Business owners were more inclined than employees to attain feelings of excitement, inspiration, dedication and passion from their wealth. Why is there that difference?
The failure rate of startup businesses is pretty high. As they struggle to build a business and make it a success, their [company] becomes an extension of the [entrepreneur’s] family. However, the survey showed that business owners have a sense of guilt because this took [time] away from their [real] family.
Business owners give more importance to success in life vs. non-business owners. Why is that?
Because it’s personal. If you’re working for ABC Company and lose your job, it doesn’t have the same impact as if you started a business and five years later, you went bankrupt.
Business owners worry more about people’s expectations and being judged by their status as opposed to employees.
They’re much more concerned about their relationships in the community than people who work for big organizations. So they take criticism of their business personally.

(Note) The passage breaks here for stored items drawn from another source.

Relaxed structures from a DFT study of interstitial He at the I2 stacking fault on (0001) in Hf (P63/mmc)

They can include metastable forms and reference structures, such as a clean host or a free molecule. Learned potentials proposed many of the starting structures, and made any amorphous part.

A guest at one site (HeHf120), relaxed in r2SCAN:
121
Lattice="9.5955 -5.54 0 0 11.08 0 -1.5993 -0.9233 25.3368" pbc="T T T"
Hf 6.399 -3.693 2.47
Hf 1.599 -0.922 2.473
Hf 4.798 -0.923 2.471
Hf 7.998 -0.924 2.469
Hf 0.002 1.845 2.473
Hf 3.198 1.846 2.472
Hf 6.397 1.846 2.47
Hf 1.6 4.616 2.471
Hf 4.798 4.616 2.47
Hf 7.999 4.618 2.47
Hf 0.001 7.388 2.47
Hf 3.199 7.388 2.469
Hf 4.799 -2.777 4.98
Hf 7.995 -2.77 4.985
Hf -0.002 -0.002 4.986
Hf 3.198 -0.001 4.986
Hf 6.403 0 4.979
Hf 1.598 2.77 4.986
Hf 4.797 2.769 4.985
Hf 7.993 2.763 4.98
Hf -0.005 5.544 4.98
Hf 3.202 5.545 4.979
Hf 6.39 5.54 4.98
Hf 1.598 8.308 4.985
Hf 6.408 -3.704 7.521
Hf 1.599 -0.928 7.528
Hf 4.83 -0.942 7.506
Hf 8.01 -0.927 7.521
Hf -0.004 1.848 7.528
Hf 3.204 1.849 7.527
Hf 6.388 1.836 7.521
Hf 4.785 4.613 7.521
Hf 7.966 4.599 7.505
Hf 1.6 4.653 7.506
Hf -0.003 7.4 7.521
Hf 3.202 7.4 7.521
Hf -0.167 -0.097 9.993
Hf 3.362 -0.096 9.993
Hf 1.598 2.959 9.993
Hf 4.818 -2.767 10.064
Hf 8.004 -2.777 10.065
Hf 6.402 -0.021 10.064
Hf 4.787 2.763 10.065
Hf 7.974 2.773 10.065
Hf 6.389 5.519 10.065
Hf 0.013 5.555 10.064
Hf 3.183 5.554 10.064
Hf 1.597 8.319 10.065
He 1.597 0.922 10.72
Hf 8.002 -4.623 12.64
Hf 3.203 -1.84 12.641
Hf 6.396 -1.846 12.645
Hf 4.793 0.917 12.64
Hf 0.009 3.693 12.641
Hf 3.191 3.692 12.64
Hf 6.4 3.695 12.645
Hf 1.6 6.462 12.645
Hf -0.002 9.241 12.64
Hf 7.997 0.923 12.663
Hf 4.798 6.463 12.663
Hf 1.601 0.924 12.864
Hf 6.393 -3.698 15.19
Hf 1.598 -0.955 15.209
Hf 4.789 -0.92 15.183
Hf 7.997 -0.921 15.19
Hf 6.398 1.843 15.191
Hf -0.028 1.861 15.209
Hf 3.225 1.861 15.208
Hf 1.598 4.607 15.183
Hf 4.796 4.619 15.191
Hf 8.002 4.62 15.183
Hf -0.005 7.385 15.19
Hf 3.201 7.385 15.19
Hf 7.992 -4.62 17.73
Hf 3.204 -1.85 17.73
Hf 6.399 -1.847 17.72
Hf 4.804 0.921 17.73
Hf 7.997 0.923 17.732
Hf 0 3.699 17.73
Hf 3.2 3.699 17.73
Hf 6.397 3.693 17.72
Hf 1.6 6.465 17.72
Hf 4.798 6.463 17.732
Hf -0.004 9.23 17.73
Hf 1.6 0.924 17.754
Hf 6.394 -3.692 20.241
Hf 1.598 -0.924 20.242
Hf 4.798 -0.925 20.239
Hf 7.992 -0.924 20.242
Hf -0.001 1.846 20.242
Hf 3.198 1.846 20.242
Hf 6.397 1.848 20.242
Hf 1.598 4.617 20.239
Hf 4.8 4.616 20.242
Hf 7.994 4.615 20.24
Hf 0 7.382 20.241
Hf 3.196 7.383 20.242
Hf 7.996 -4.617 22.766
Hf 3.2 -1.847 22.766
Hf 6.398 -1.846 22.767
Hf 1.6 0.923 22.774
Hf 4.799 0.923 22.767
Hf 7.997 0.923 22.767
Hf 0 3.694 22.766
Hf 3.199 3.694 22.767
Hf 6.398 3.693 22.767
Hf 1.6 6.463 22.767
Hf 4.798 6.463 22.767
Hf 0 9.233 22.766
Hf 6.396 -3.695 25.281
Hf 1.599 -0.926 25.282
Hf 4.796 -0.924 25.281
Hf 7.996 -0.924 25.282
Hf -0.002 1.847 25.282
Hf 3.199 1.846 25.282
Hf 6.396 1.846 25.281
Hf 1.598 4.615 25.281
Hf 4.797 4.616 25.281
Hf 7.996 4.616 25.281
Hf -0.001 7.386 25.281
Hf 3.198 7.386 25.282

A guest at one site (HeHf120), relaxed in r2SCAN:
121
Lattice="9.5955 -5.54 0 0 11.08 0 -1.5993 -0.9233 25.3368" pbc="T T T"
Hf 3.199 1.847 2.429
Hf 6.398 -3.693 2.465
Hf 1.595 -0.926 2.464
Hf 4.804 -0.926 2.464
Hf 7.999 -0.924 2.475
Hf -0.004 1.844 2.464
Hf 6.403 1.843 2.464
Hf 1.6 4.623 2.464
Hf 4.798 4.623 2.464
Hf 7.995 4.616 2.475
Hf 0.001 7.387 2.465
Hf 3.2 7.389 2.475
Hf 4.799 -2.777 4.991
Hf 7.989 -2.77 4.99
Hf 0.004 0.002 4.999
Hf 3.198 -0.025 4.97
Hf 6.391 0.002 4.999
Hf 1.577 2.782 4.97
Hf 4.818 2.781 4.971
Hf 8.002 2.77 4.99
Hf -0.005 5.544 4.991
Hf 3.198 5.534 4.999
Hf 6.4 5.545 4.99
Hf 1.596 8.303 4.99
Hf 3.198 1.846 7.325
Hf 6.398 -3.693 7.514
Hf 1.619 -0.927 7.522
Hf 4.78 -0.926 7.522
Hf 7.988 -0.918 7.529
Hf 0.007 1.865 7.522
Hf 6.392 1.864 7.522
Hf 1.588 4.603 7.522
Hf 4.81 4.603 7.522
Hf 8.006 4.622 7.529
Hf 0.001 7.387 7.514
Hf 3.199 7.376 7.529
He 3.199 1.847 9.474
Hf 4.783 -2.786 10.084
Hf 7.99 -2.751 10.084
Hf 0.014 0.008 10.086
Hf 6.382 0.008 10.087
Hf 8.001 2.789 10.084
Hf -0.021 5.535 10.084
Hf 3.198 5.522 10.087
Hf 6.416 5.534 10.084
Hf 1.613 8.295 10.084
Hf 3.198 -0.192 10.156
Hf 1.433 2.865 10.156
Hf 4.962 2.865 10.157
Hf 8.015 -4.603 12.646
Hf 6.377 -1.838 12.646
Hf 7.978 0.937 12.646
Hf 1.597 6.441 12.646
Hf 4.801 6.44 12.646
Hf 0.022 9.242 12.646
Hf 3.2 -1.87 12.665
Hf 1.6 0.923 12.654
Hf 4.797 0.924 12.655
Hf -0.019 3.705 12.665
Hf 3.199 3.692 12.655
Hf 6.417 3.705 12.665
Hf 6.396 -3.694 15.191
Hf 1.598 -0.926 15.201
Hf 4.797 -0.926 15.202
Hf 7.985 -0.918 15.199
Hf -0.003 1.847 15.201
Hf 3.197 1.846 15.196
Hf 6.397 1.847 15.202
Hf 1.597 4.617 15.202
Hf 4.799 4.616 15.202
Hf 8.005 4.621 15.199
Hf -0.001 7.386 15.191
Hf 3.198 7.374 15.199
Hf 7.996 -4.617 17.725
Hf 3.199 -1.848 17.726
Hf 6.398 -1.848 17.726
Hf 1.6 0.923 17.726
Hf 4.799 0.923 17.726
Hf 7.998 0.923 17.725
Hf 0 3.694 17.726
Hf 3.199 3.694 17.726
Hf 6.399 3.694 17.726
Hf 1.599 6.465 17.726
Hf 4.799 6.464 17.725
Hf 0 9.232 17.725
Hf 6.396 -3.695 20.242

The survey found that business owners experience only the illusion of happiness in contrast to the happiness to which they aspire. They don’t genuinely feel happy?
Many ultra-high net worth individuals pursued wealth to enjoy a better life; but when they got north of $15 million, it’s a case of diminishing [happiness] returns. I suspect it’s because when you already own two homes, does a third home bring you more happiness?
The survey showed that Gen X and baby boomers feel gratification and satisfaction about their wealth more so than millennials, who feel responsibility about it.
That’s consistent with the finding that millennials as a generation are more actively engaged with philanthropy than we presume. They aren’t the self-serving, all-about-me generation.
Only 33% of business owners, vs. 46% of employees, cited as a priority preparing for a comfortable retirement. Surprising — or not?
Not. The business owner is trying to build a legacy. Someone working in a big corporation probably already has a pretty well defined benefit package, whether it’s a 401(k) plan or stock options [etc.]. But all of that rests on the business owner’s [shoulders] to [manage].
Gen X puts more emphasis on tax planning and inheritance management than they did a decade ago. How can advisors serve them?
Both Gen X and boomers are more interested in tax planning and the ability to transfer wealth in the most tax-advantageous way possible. Planning for giving and the intergenerational transfer of wealth becomes more a concern for them than for millennials, who are still in the accumulation stage.
What’s the most outstanding finding about the pursuit of wealth when it comes to differences between men and women?
Women didn’t show as strong an interest or engagement in accumulating wealth as men did. But it might be that the millennial generation needs to mature another 10 to 15 years to see those numbers start to change.
By the way, I was interested to read in your bio that you served in the Army in Afghanistan. At what point?
The summer of 2009 to the summer of 2010. I was in the Reserves. I’d been an active Special Forces officer earlier in my career. In the winter of 2009 — I was [with TD Bank] — I got a phone call, and 90 days later, I was in Afghanistan reporting to Gen. Mike Flynn [former national security advisor to President Donald Trump].
What was your assignment?
To build out an element that would help track and stop insurgency [funding] in Afghanistan. The Bush administration wanted to understand that flow of money, so they created the Afghan Threat Finance Cell.
Why did they call you, specifically?
They wanted a Special Forces officer who knew something about finance and banking. I was given pretty much a white board that said [in effect]: Figure this out. What I didn’t know was that I was the fourth colonel in nine months in the job — they’d relieved three other colonels before I showed up. But — with partners in the drug enforcement agency, Treasury and others — we were able to figure it out.
Wow. You jumped right from the financial crisis to Afghanistan!
A friend of mine said tongue-in-cheek: “Things are so ‘great’ in the banking and financial world in the U.S. that spending a year in Afghanistan will be a safer place for you.”